Ninety-Seven Percent

No, that's not the latest George Bush unpopularity rating, it's the chance we have, here in Southern California, of a major 6.7 earthquake between this very moment and 2038., according to the U.S. Geological Survey, USC's Southern California Earthquake Center AND the State Geological Survey. Oh, and a 37 percent chance of a huge, 7.5 event. By 2038, of course, the chances of my still being around are a good deal slimmer. If that should happen, though, I hope it's without being totally gaga or physically debilitated.

Still, I don't relish the prospect of another massive shrug of Mother Earth's shoulders. The first big one I felt was back in 1971. Ellie and I were living on the same hill, around the corner from where we are now. The quake struck early morning, and we won't easily forget the big, cheesy moon dripping down over the Griffith Park Observatory, nor the eerie green flashes throughout Hollywood and beyond as the electrical transformers blew. We had an old friend staying with us at the time, a Korea vet, and he woke in a panic, thinking he was back in combat.

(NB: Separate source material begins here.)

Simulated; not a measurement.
{"formula": "KNaPuF6", "space_group": "P-31c", "property": "effective masses", "method": {"name": "r²SCAN without spin–orbit coupling or phonons, as the bare bands' conductivity masses, averaged over each edge's carriers at 300 K", "program": "The DFT code and BoltzTraP2 26.3.1"}, "notes": ["A carrier's mass is the harmonic mean over directions.", "The distance to the next band is the least at one k-point, among the states within 0.1 eV of the edge.", "The masses are averaged over magnetic domains.", "A density-of-states mass is that of one band with both spins which would hold as many carriers.", "The moments are held in their order, which a real crystal may have lost at 300 K. Another order, even of nearly the same energy, can halve or double a heavy mass.", "Values are capped at 50 mₑ. A heavier mass is only rough, and the interpolation's noise can make it far too light.", "In reality an actinide's 5f bands are much changed by spin–orbit coupling and by correlation, which are left out, so the figures for any edge that is made of them are only a rough guide.", "Coordinates of k are in the reciprocal axes of the conventional cell.", "The remaining notes are on the crystal's structure and ground state.", "A partly filled 5f shell has several states in r²SCAN, and a calculation can end in one that is up to 0.1 eV per atom above the lowest, with another gap and another ranking of the magnetic orders.", "r²SCAN puts the filled 5f levels of plutonium too high and the empty ones too low, so the real gap may be much wider than r²SCAN's, as it was by 1.5 to 2 eV in our tests of three dioxides.", "With spin–orbit coupling a gap in r²SCAN is usually too narrow, so it needn't be nearer the real one than the gap without.", "r²SCAN can choose the wrong magnetic order, or give one to a crystal that really has none."], "caution": "Some of these results are doubtful; see the notes after them.", "values": {"electron_mass_mₑ": "over 50", "electron_masses_by_direction_mₑ": {"in the ab plane": "over 50", "along c": "over 50"}, "electron_density_of_states_mass_mₑ": 25, "effective_density_of_conduction_states_at_300_K_per_cm3": 3.2e+21, "conduction_bottom_at": "near k = (0.2, 0.2, 0.19)", "distance_to_the_next_conduction_band_of_its_spin_eV": 0.0, "distance_to_the_conduction_bottom_of_the_other_spin_eV": 0.96, "hole_mass_mₑ": "over 50", "hole_masses_by_direction_mₑ": {"in the ab plane": "over 50", "along c": "over 50"}, "hole_density_of_states_mass_mₑ": 23, "effective_density_of_valence_states_at_300_K_per_cm3": 2.7e+21, "valence_top_at": "Γ", "distance_to_the_next_valence_band_of_its_spin_eV": 0.0, "distance_to_the_valence_top_of_the_other_spin_eV": 2.76}, "structure": {"cell": {"a": 6.022, "c": 10.628}, "sites": [["K", "2b", 0, 0, 0], ["Na", "2c", "1/3", "2/3", 0.25], ["Pu", "2d", "2/3", "1/3", 0.25], ["F", "12i", 0.0176, 0.3728, 0.6431]], "relaxed_in": "r²SCAN", "starting_structure": "a calculated one from the Alexandria database"}, "ground_state": {"method": "r²SCAN", "program": "dft", "energy_above_hull_meV_per_atom": 95, "magnetic_order": "ferromagnetic", "kind_of_order_is_decided_in_this_method": false}, "notes_on_the_results": {"notes": ["Electrons, whose edge lies at a point near k = (0.2, 0.2, 0.19): 160 mₑ in the ab plane and 1100 along c, with a harmonic mean of 230. Their density-of-states mass, that of one band with both spins which would hold as many carriers as all their valleys do, is 25.3 mₑ. At the edge's own wavevector, the next band of its spin lies 0.01 eV higher. Among the states within 0.1 eV of the edge, that vertical distance falls to zero. The other spin's edge lies about 0.96 eV higher.", "Holes, whose edge lies at Γ: 350 mₑ in the ab plane and 410 along c, with a harmonic mean of 370. Their density-of-states mass, that of one band with both spins which would hold as many carriers as all their valleys do, is 22.5 mₑ. At the edge's own wavevector, the next band of its spin lies 0.02 eV lower. Among the states within 0.1 eV of the edge, that vertical distance falls to zero. The other spin's edge lies about 2.76 eV lower.", "HSE06 puts the conduction bottom near k = (0.17, 0.17, 0), so the electrons' masses may differ from these.", "HSE06 puts the valence top near k = (0.17, 0.17, 0), so the holes' masses may differ from these.", "The gap of these bands, 1.49 eV, is well under HSE06's, 3.97, so their edges may be other states than the real ones, or have other shapes.", "The remaining notes are on the crystal's structure and ground state.", "The crystal lies 95 meV per atom above another structure of this formula, one built by analogy with a form of KNaThF₆, in space group P-3.", "The ground state's moments on plutonium are the spins alone, without the orbital moments that spin–orbit coupling brings. The real moments on plutonium, and their order, may be quite different, or they may vanish.", "The magnetic order is undecided, since the lowest states are too close to rank with confidence.", "A distortion to a lower symmetry strains the crystal by up to 1.5% and shifts atoms by up to 0.05 Å, which is averaged out in the structure that is given."], "on_the_method": {"known_error": "We have no test on magnets or on bands as narrow as its electrons' and holes', whose masses depend strongly on the functional, and whose real carriers often hop as small polarons."}}, "run_times": {"this_property": ["r²SCAN single point with band energies, 5 runs (18 atoms, 120 k-points, spin-polarised): from 45 s (bands at 1 k-point) to 2.5 min (bands at 320 k-points) on 16 vCPUs (Intel Xeon), summing to 8.2 min.", "BoltzTraP2, band interpolation and Boltzmann transport (18 atoms, 10 bands, 55 irreducible k-points): 6 s on 4 vCPUs (Intel Xeon).", "Together these used 2.2 vCPU-hours."]}}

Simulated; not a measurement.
{"formula": "CdZnTe2", "space_group": "P3m1", "property": "point defect", "of": {"defect": "Cd on Zn's site"}, "method": {"name": "r²SCAN+rVV10 supercell at one k-point, searched from several starting structures in PBEsol, corrected for its size, and set against HSE06's band edges", "program": "VASP 6.6.1, with our DFT code for the band edges and the permittivity, and pydefect 0.10.1 for the correction"}, "notes": ["Charges from +2 to −2 were calculated, in a supercell of 48 atoms whose images lie 11.5 Å apart. There, at one mean-value k-point, away from Γ, VASP relaxed 15 defect structures with PBEsol, and then, with r²SCAN+rVV10, the best at each charge that the defect held. A relaxation stops, often at its first step in the second functional, once it is predicted to gain under 4 meV more in the first or 8 meV in the second, and that gain is counted. One that runs out of steps may have up to 50 meV left. The size correction (after Kumagai and Oba) uses a static permittivity of 10.1 to 10.5 by axis.", "An electron that might trap itself beside it wasn't sought. Only the nearest neighbours are listed, so longer bonds may be left out.", "The remaining notes are on the crystal's structure and ground state.", "The gap in r²SCAN+rVV10 is typically 20 to 30% too narrow, by our tests.", "With spin–orbit coupling a gap in r²SCAN+rVV10 is usually too narrow, so it needn't be nearer the real one than the gap without."], "values": {"host_band_gap_eV": 1.69, "stable_charges": [0], "transition_levels": [], "formation_energy_with_fermi_level_at_valence_band_top_eV": {"0": -0.09}, "formation_energy_with_fermi_level_in_mid_gap_eV": -0.09, "growth_for_these_energies": {"favours_the_defect": "most", "chemical_potentials_from_elements_at_0_K_eV": {"Cd": 0.0, "Zn": -0.04}, "in_equilibrium_with": ["the phases into which the crystal would decompose, in its place", "solid CdTe from the Materials Project", "solid ZnTe from the Materials Project"]}}, "structure": {"cell": {"a": 4.434, "c": 7.355}, "sites": [["Cd", "1a", 0, 0, 0], ["Zn", "1b", "1/3", "2/3", 0.4924], ["Te", "1a", 0, 0, 0.3819], ["Te", "1b", "1/3", "2/3", 0.8508]], "relaxed_in": "r²SCAN+rVV10", "starting_structure": "a calculated one from the Alexandria database"}, "ground_state": {"method": "r²SCAN+rVV10", "program": "our DFT code", "energy_above_hull_meV_per_atom": 25, "magnetic_order": "none"}, "notes_on_the_results": {"notes": ["Aligned by the mean electrostatic potential, HSE06's valence-band top lies 0.23 eV below r²SCAN+rVV10's, and its conduction-band bottom 0.22 eV above r²SCAN+rVV10's, whose gap is 1.24 eV with the supercell's settings. These values leave out spin–orbit coupling, which narrows the ground state's gap by 0.27 eV. Unless it is said below, a deep level stays put while those edges move, so its depth changes by that edge's shift.", "The defect is neutral at every Fermi level, with no level in the gap.", "At a charge of 0, it has 4 Te at 2.79 to 2.83 Å, where Zn had 4 Te at 2.64 to 2.69 Å.", "These energies put the crystal 25 meV per atom above its competing phases of other formulas, which is within the functional's error, so it is taken as level with them, which narrows the chemical potentials' range or fixes them.", "When neutral it costs about nothing, so it mixes freely with the host.", "The remaining notes are on the crystal's structure and ground state.", "Another structure of this formula, one from the Materials Project in space group I-42d, lies 22 meV per atom below the crystal."], "on_the_method": {"known_error": "This sort of defect wasn't checked systematically, but donors' levels deeper than 0.1 eV were 0.4 eV from measured ones on average, and anion vacancies' 0.6 eV; formation energies were 0.5 eV off for Schottky and Frenkel pairs, nearly all in halides, and a like calculation of neutral oxygen vacancies was 0.8 eV off."}}, "run_times": {"this_property": ["Our DFT code, r²SCAN single point, 2 runs (4 atoms): 3 s (75 k-points) and 6 s (375 k-points) on 4 vCPUs (AMD EPYC).", "Our DFT code, r²SCAN single point with band energies, 2 runs (4 atoms, 75 k-points): 4 s (bands at 7 k-points) and 7 s (bands at 68 k-points) on 4 vCPUs (AMD EPYC).", "Our DFT code, HSE06 single point (4 atoms, 144 k-points): 20 s on 16 vCPUs (AMD EPYC).", "Our DFT code, r²SCAN single point with band energies (4 atoms, 196 k-points, bands at 4 k-points): 6 s on 4 vCPUs (AMD EPYC).", "Our DFT code, r²SCAN DFPT Γ-point phonons, permittivity and Born charges with their ground state (4 atoms, 240 k-points, 756-point k-mesh for the density and further k-points of its own for the field's response): 38 s on 16 vCPUs (AMD EPYC).", "pydefect, finite-size charge corrections, 12 runs: 2 to 3 s each on 4 vCPUs (AMD EPYC), summing to 25 s.", "Its runs, timed or not, include those on the perfect crystal, and any on an element, but not those behind its hull of competing phases."]}}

The second big one came in 1993, I think, in Northridge, to the northwest from where we live. For some reason, the shock waves traveled in our direction, and we found ourselves, downstairs, ankle deep in glass and pottery shards from our collection of purple glass and American art pottery. We had big cracks in the walls of our substantial old house, too, and one injury: our new puppy, who normally slept on the back porch, came dashing through the shards and rushing upstairs with bleeding feet.

I recall having pretty much enjoyed the first jolt. It was a novelty. I was young, European. It felt exotic, somehow, very Californian. And of course I was still invulnerable. The second time around, I was scared. Nowadays, I confess, I never go to sleep without thinking about earthquakes. Not once. I'm not sure why, but they're always on my mind. Perhaps I was a little traumatized by the Northridge quake. Those who follow these meanderings in The Buddha Diaries will know that the death I fear the most is being buried alive under tons of rubble. That might have something to do with it.

Still, better to be Buddhist about it, right? Practice a little equanimity. Breathe. Let go of the fear.

3 comments:

robin andrea said...

My first earthquake was the Sylmar quake of February 9, 1971. It was a 6.0 and shook for a full minute. We had just moved from New Jersey to California a few months earlier and had no idea what to do with all that shaking. Second quake was the Loma Prieta Quake of October 17, 1989. That was a 7.1 that shook for a fierce and gut-wrenching 15 seconds. The power of earthquakes is something unknowable until you feel the earth rip out from beneath your feet. I don't live in fear of them as much as in awe.

The Geezers said...

Perhaps this is why so many Buddhists I know live in California.

YOu really can't cling to permanence with this threat hanging over your head all the time.

It's not quite the same, I know, but here in the midwest the awe and dread of monstrous summer thunderstorms and tornadoes is the closest we can come to what you describe.

Unknown said...

97%, huh? Would this be the one that will result in the west coast falling into the Pacific?

Years ago I remember a Laugh-In segment featuring “news from the future”:

“Fears that the U.S. West Coast is sliding into the Pacific are greatly exaggerated. So reports our West Coast Meteorological Station located in Denver.”